Accepted Paper
Presentation short abstract
Elite women’s investments in land in Mali reshape labor relations, creating systems that mix empowerment with exploitation. Relying on underpaid rural women’s work, these investments fuel eco-precarity, amid land commodification, and reinforce inequalities while creating new forms of exploitation.
Presentation long abstract
This study examines how elite women’s investments in peri-urban agriculture around Bamako, Mali, restructure agrarian labor relations and replicate new forms of precarity within the agribusiness sector. As urban extension transforms agricultural frontiers into spaces of speculative and prolific investment, the access of urban female elites into land markets produces hybrid labor systems that blur the line between empowerment and exploitation. While these women investors are often perceived as agents of women’s empowerment and the modern agricultural revolution, their farming activities heavily rely on underpaid and informal rural labor, mainly that of women displaced from customary plots.

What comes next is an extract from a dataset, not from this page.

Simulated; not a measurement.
{"formula": "Ca2P2Se6", "space_group": "R-3", "property": "one free layer's structure and bands, and the energy to peel it off the crystal", "method": {"name": "r²SCAN+rVV10, with HSE06 for the gap that is marked so", "program": "dft", "known_error": "In our tests its exfoliation energies lay within the wide scatter of measurements for three crystals and 35% under the one measurement for a fourth, the gaps of 11 monolayers were on average a fifth narrower than tunnelling spectra give on a substrate (which itself narrows them), and the ionisation energies of three dichalcogenides were within 0.15 eV of the usual values on a substrate, so that with the narrow gaps their affinities came out 0.4 to 0.6 eV too large, while wide-gap BN's ionisation energy was 1.5 eV too small. Those tests were all without HSE06."}, "notes": ["The layer's values leave out spin–orbit coupling.", "The shortest contact between the crystal's layers is Se–Se.", "The layer was relaxed with about 14 Å of vacuum between its images, keeping its symmetry, and wasn't tested for distortions or unstable vibrations. Its cell is converged to about 0.3% by its stress, with any steps made between relaxations in fixed cells.", "The space group and the ground state are the bulk crystal's, as are the sizes of the errors in the later notes, though their warnings about the method hold for the layer too.", "The remaining notes are on the crystal's structure and ground state.", "The gap in r²SCAN+rVV10 is typically 20 to 30% too narrow, by our tests."], "caution": "Some of these results are doubtful; see the notes after them.", "structure": {"free_layer": {"layer_group_in_its_standard_setting": "p-3", "cell": {"a": 6.771, "b": 6.771, "gamma": 120.0}, "columns": ["element", "x", "y", "height_Å"], "atoms": [["Ca", 0.3333, 0.6667, -0.386], ["Ca", 0.6667, 0.3333, 0.386], ["P", 0.0, 0.0, -1.119], ["P", 0.0, 0.0, 1.119], ["Se", 0.3339, 0.2795, -1.755], ["Se", 0.7205, 0.0543, -1.755], ["Se", 0.9457, 0.6661, -1.755], ["Se", 0.0543, 0.3339, 1.755], ["Se", 0.2795, 0.9457, 1.755], ["Se", 0.6661, 0.7205, 1.755]], "relaxed_in": "r²SCAN+rVV10"}, "bulk_crystal": {"cell": {"a": 6.786, "c": 20.154}, "sites": [["Ca", "6c", 0, 0, 0.1834], ["P", "6c", 0, 0, 0.4445], ["Se", "18f", 0.0032, 0.3834, 0.2541]], "relaxed_in": "r²SCAN+rVV10", "starting_structure": "a guess, made by putting other elements into another crystal's structure, and relaxing or resizing it with learned potentials"}}, "values": {"exfoliation_energy_meV_per_Å2": 14.2, "exfoliation_energy_meV_per_atom": 57, "layer_band_gap_eV": 2.81, "layer_gap_is_direct": null, "layer_least_direct_gap_eV": 2.81, "layer_least_direct_gap_at": "K", "layer_band_gap_hse06_eV": 3.42, "layer_ionisation_energy_eV": 6.69, "layer_electron_affinity_eV": 3.88, "layer_magnetic_order": "none", "layer_thickness_between_outermost_nuclei_Å": 3.51, "layer_strain_when_freed_percent": -0.2, "layer_spacing_in_the_crystal_Å": 6.72, "shortest_contact_between_layers_Å": 3.84}, "ground_state": {"method": "r²SCAN+rVV10", "program": "dft", "energy_above_hull_meV_per_atom": 47, "magnetic_order": "none"}, "notes_on_the_results": {"notes": ["The layer's gap comes out indirect, with its valence top at M and its conduction bottom at K, but by under 0.1 eV, too little for the method to settle.", "In HSE06, by the DFT code, at the same positions and without spin–orbit coupling, the layer's gap is 3.42 eV, direct or nearly so. The crystal's gap in HSE06 is 3.25 eV.", "The remaining notes are on the crystal's structure and ground state.", "The crystal lies 47 meV per atom above another structure of this formula, a measured one (COD 1536182) in space group P2_1/c."]}, "run_times": {"this_property": ["r²SCAN+rVV10 single point, 11 runs (10 atoms): from 7 s to 14 s (both of those: 4×4×4 k-mesh) on 4 vCPUs (AMD EPYC), summing to 1.8 min.", "r²SCAN+rVV10 relaxation in a fixed cell, 3 runs (10 atoms, 16 k-points, cell with vacuum): from 7 s (6 steps) to 9 s (5 steps) on 16 vCPUs (AMD EPYC), summing to 23 s.", "r²SCAN+rVV10 single point with band energies (10 atoms, 16 k-points, bands at 17 k-points, cell with vacuum): 19 s on 4 vCPUs (AMD EPYC).", "r²SCAN+rVV10 single point with band energies (10 atoms, 16 k-points, bands at 29 k-points, cell with vacuum): 11 s on 16 vCPUs (AMD EPYC).", "HSE06 single point with band energies, 2 runs (10 atoms): 20 s (50 k-points, bands at 2 k-points) and 32 s (12 k-points, bands at 5 k-points, cell with vacuum) on 16 vCPUs (AMD EPYC).", "Together these used 31 vCPU-minutes."]}}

Drawing on ethnographic fieldwork in Baguinéda and Sélingué, the paper locates peri-urban farming within broader practices of capitalist accumulation, neoliberal agrarian policy, and land commodification. It contends that the gendered reconfiguration of agricultural labor establishes a form of “eco-precarity” (Neimark et al., 2020), where sustainability and food security discourses disguise persistent discriminations in access to land, income, and decision-making. Through the lens of elite capture (Warren & Visser, 2016), the analysis assesses how rural women navigate these evolving labor regimes, both as evicted farmers and as workers seeking to regain agency within elite-controlled agricultural areas.
By exploring the intersection of class, gender in environmental governance, this study furthers to grasp how green labor frontiers in Mali reproduce unequal power relationships while also creating new sites of contestation, solidarity, and potential counter-politics among the rural marginalize workers.